It’s easy to see why we love our facial hair: For the younger among us, chin fuzz is a signifier that we’ve reached adulthood. For the portly among us, a beard-defined jawline can feel slimming. For the lazy among us, a perma-scruff’s a hassle-free way to get our Clooney on. Yet for all the reasons we love facial hair—like the attention it gets from the fairer kind—there are plenty of things no man should ever attempt with his beard. Read on.

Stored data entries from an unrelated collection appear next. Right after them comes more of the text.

Computed values

[HSE06 + spin-orbit coupling] monoclinic ordered Sr0.5Ca0.5SnTe2 in P2/m, electrons in the conduction band: maximum PF/τ at 300 K = 8.8 ×10¹⁰ W/(m K² s), maximum PF/τ at 600 K = 27 ×10¹⁰ W/(m K² s), maximum PF/τ at 900 K = 53 ×10¹⁰ W/(m K² s)
[r2SCAN + spin-orbit coupling] orthorhombic HfS2O8 in Pnma, electrons in the conduction band: maximum PF/τ at 300 K = 15 ×10¹⁰ W/(m K² s), maximum PF/τ at 600 K = 24 ×10¹⁰ W/(m K² s), maximum PF/τ at 900 K = 27 ×10¹⁰ W/(m K² s)
[r2SCAN + spin-orbit coupling] tetragonal ordered Cd0.8Zn0.2O in I4, electrons in the conduction band (remark: The undoped crystal's own electrons and holes change the coefficient by 10 μV/K or more up to 10¹⁸ per cm³ at 300 K, up to 10¹⁹ at 600 K and up to 10¹⁹ at 900 K, and the second set's often at heavier doping and lower temperature too. Those values hang on the gap, and on giving electrons and holes the same relaxation time. r2SCAN usually makes a gap too narrow. HSE06 gives these bands a gap of 1.05 eV): maximum PF/τ at 300 K = 1.6 ×10¹⁰ W/(m K² s), maximum PF/τ at 600 K = 4.0 ×10¹⁰ W/(m K² s), maximum PF/τ at 900 K = 6.8 ×10¹⁰ W/(m K² s)
[HSE06] trigonal NdLi3Sb2 in P-3m1, p-type transport: maximum PF/τ at 300 K = 5.1 ×10¹⁰ W/(m K² s), maximum PF/τ at 600 K = 19 ×10¹⁰ W/(m K² s), maximum PF/τ at 900 K = 39 ×10¹⁰ W/(m K² s)
[HSE06 + spin-orbit coupling] monoclinic GaLa2N3 in C2/c, electrons in the conduction band: maximum PF/τ at 300 K = 7.8 ×10¹⁰ W/(m K² s), maximum PF/τ at 600 K = 23 ×10¹⁰ W/(m K² s), maximum PF/τ at 900 K = 39 ×10¹⁰ W/(m K² s)
[HSE06 + spin-orbit coupling] tetragonal SnBeAg2S4 in I-42m, electrons in the conduction band: maximum PF/τ at 300 K = 4.7 ×10¹⁰ W/(m K² s), maximum PF/τ at 600 K = 14 ×10¹⁰ W/(m K² s), maximum PF/τ at 900 K = 27 ×10¹⁰ W/(m K² s)
[r2SCAN + spin-orbit coupling] chalcopyrite GaCuS2 in I-42d, electrons in the conduction band: peak τ-scaled power factor σS²/τ at 900 K under the constraint abs(S) ≥ 100 μV K⁻¹ = 8.0 ×10¹⁰ W/(m K² s)
[HSE06 + spin-orbit coupling] orthorhombic ZrY2O5 in Pnma, p-type transport: maximum PF/τ at 300 K = 9.7 ×10¹⁰ W/(m K² s), maximum PF/τ at 600 K = 24 ×10¹⁰ W/(m K² s), maximum PF/τ at 900 K = 30 ×10¹⁰ W/(m K² s)
[r2SCAN + spin-orbit coupling] triclinic NbCaO4 in P-1, p-type transport (remark: The holes are so heavy that they may hop rather than move in bands, which the calculation assumes): maximum PF/τ at 300 K = 14 ×10¹⁰ W/(m K² s), maximum PF/τ at 600 K = 11 ×10¹⁰ W/(m K² s), maximum PF/τ at 900 K = 7.9 ×10¹⁰ W/(m K² s)
[HSE06 + spin-orbit coupling] rhombohedral TaCu3Te3Se in R3m, p-type transport: maximum PF/τ at 300 K = 5.0 ×10¹⁰ W/(m K² s), maximum PF/τ at 600 K = 17 ×10¹⁰ W/(m K² s), maximum PF/τ at 900 K = 29 ×10¹⁰ W/(m K² s)
[r2SCAN + spin-orbit coupling] monoclinic Sn3GeO5 in P21, p-type transport: maximum PF/τ at 300 K = 4.0 ×10¹⁰ W/(m K² s), maximum PF/τ at 600 K = 13 ×10¹⁰ W/(m K² s), maximum PF/τ at 900 K = 21 ×10¹⁰ W/(m K² s)
[r2SCAN + spin-orbit coupling] NiGeS3 in C2/m, electrons (remark: The undoped crystal's own electrons and holes change the coefficient by 10 μV/K or more up to 10¹⁸ per cm³ at 900 K, and the second set's often at heavier doping and lower temperature too. Those values hang on the gap, and on giving electrons and holes the same relaxation time. r2SCAN usually makes a gap too narrow): peak τ-scaled power factor σS²/τ at 300 K under the constraint abs(S) ≥ 100 μV K⁻¹ = 9.6 ×10¹⁰ W/(m K² s)
[r2SCAN + spin-orbit coupling] triclinic PbSbF7 in P-1, p-type transport (remark: The holes are so heavy that they may hop rather than move in bands, which the calculation assumes): maximum PF/τ at 300 K = 5.5 ×10¹⁰ W/(m K² s), maximum PF/τ at 600 K = 8.3 ×10¹⁰ W/(m K² s), maximum PF/τ at 900 K = 12 ×10¹⁰ W/(m K² s)
[HSE06 + spin-orbit coupling] Rh2WO6 in P42/mnm, holes: maximum PF/τ at 300 K = 22 ×10¹⁰ W/(m K² s), maximum PF/τ at 600 K = 35 ×10¹⁰ W/(m K² s), maximum PF/τ at 900 K = 38 ×10¹⁰ W/(m K² s)
[r2SCAN + spin-orbit coupling] tetragonal Ti2La2O5S2 in I4/mmm, p-type transport (remark: The undoped crystal's own electrons and holes change the coefficient by 10 μV/K or more up to 10¹⁸ per cm³ at 900 K, and the second set's often at heavier doping and lower temperature too. Those values hang on the gap, and on giving electrons and holes the same relaxation time. r2SCAN usually makes a gap too narrow. HSE06 gives these bands a gap of 1.98 eV): maximum PF/τ at 300 K = 4.8 ×10¹⁰ W/(m K² s), maximum PF/τ at 600 K = 20 ×10¹⁰ W/(m K² s), maximum PF/τ at 900 K = 41 ×10¹⁰ W/(m K² s)
[HSE06 + spin-orbit coupling] hexagonal Sr2NO6H3 in P-62m, p-type transport (remark: The holes are so heavy that they may hop rather than move in bands, which the calculation assumes): maximum PF/τ at 300 K = 16 ×10¹⁰ W/(m K² s), maximum PF/τ at 600 K = 27 ×10¹⁰ W/(m K² s), maximum PF/τ at 900 K = 33 ×10¹⁰ W/(m K² s)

Worn squiggly, thin and manicured, and the chinstrap evokes long-forgotten memories of Nsync (sorry, Timbo). Worn thick and unkempt, and it recalls your suburban, white rapper cousin. And believe us, you don’t want to be either.
The lip-to-chin goatee
A goatee’s never a great idea, but it’s perfectly acceptable if you’re a minor-league hockey coach, a thirty-something high-school teacher, or a youth pastor. But a filled out goatee—that thicket of hair that runs from lip to mid-throat—is only acceptable if you’re a 1997-era snowboarder, Jimmy from Breaker High, or Fred Durst. And believe us, it’s never acceptable to be Fred Durst.
The pencil-thin mustache
The crisp, lip-hugging ‘stache was a key component of John Waters’ signature style. Ditto for Prince. Here’s what we’re getting at: Unless you’re an androgynous eccentric with a pet white tiger, you probably can’t pull off the pencil-thin ‘stache.
The soul patch
You might think your soul patch makes you look like a jazz musician. Or a Jamiroquai fan. Or a new-age, enlightenment-minded healer. That’s fine, but the rest of us think you’re taking style cues from Chester the Cheetah.
The nü-metal braid
A grown-out beard isn’t particularly sightly—if you’re growing one, be prepared for granola Jesus and ZZ-Top comparisons—but we’re not classifying it as a crime. Grooming your facial hair, too, is highly recommended. However, you can take both too far—and if you’re braiding your beard, you’re telling the rest of us that you’ve quit your job, travelled to 1996, and joined Korn. So, if you’re rocking facial dreads, forget the slap bass. Try shaving instead.
The Fu Manchu
It looked great on Confucius. But here’s the thing: You’re not Confucius.
The Hitler stache
Sure, ex-Boston Bruins coach Dave Lewis proudly wore one of these. But if you’re using him—or Charlie Chaplin—as your rationale behind rocking this little piece of facial bigotry, then you’ve got some pretty big issues. If you don’t know why the Hitler ‘stache is a no-no, then we can’t help you.